Moderation resembles temperance. We are not so unwilling to eat more, as afraid of doing ourselves harm by it.
Penetration has an air of divination; it pleases our vanity more than any other quality of the mind.
Even women are perfect at the outset.
Raillery is more insupportable than wrong; because we have a right to resent injuries, but are ridiculous in being angry at a jest.
The contempt of riches in the philosophers was a concealed desire of revenging on fortune the injustice done to their merit, by despising the good she denied them.
It is praiseworthy even to attempt a great action.
Moderation cannot have the credit of combatiug and subduing ambition, they are never found together. Moderation is the languor and indolence of the soul, as ambition is its activity and ardor.
Beautiful coquettes are quacks of love.
Truth is the foundation and the reason of the perfection of beauty, for of whatever stature a thing may be, it cannot be beautiful-and perfect, unless it be truly what it should be, and possess truly all that it should have.

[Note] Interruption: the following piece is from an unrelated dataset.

wurtzite LiF (space group P63mc)
functional: DFT-PBE
lowest zone-center optical phonon frequency (negative if imaginary): 143.5 cm^-1
mean electronic dielectric constant ε∞: 1.869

Good and bad fortune are found severally to visit those who have the most of the one or the other.
Our probity is not less at the mercy of fortune than our property.
The good or the bad fortune of men depends not less upon their own dispositions than upon fortune.
Self-love increases or diminishes for us the good qualities of our friends, in proportion to the satisfaction we feel with them; and we judge of their merit by the manner in which they act towards us.
The generality of friends puts us out of conceit with friendship; just as the generality of religious people puts us out of conceit with religion.
Friendship is a traffic wherein self-love always proposes to be the gainer.
We love everything on our own account; we even follow our own taste and inclination when we prefer our friends to ourselves; and yet it is this preference alone that constitutes true and perfect friendship.
Those whom the world has delighted to honor have oftener been influenced in their doings by ambition and vanity than by patriotism.
One honor won is a surety for more.
Jealousy is not love, but self-love.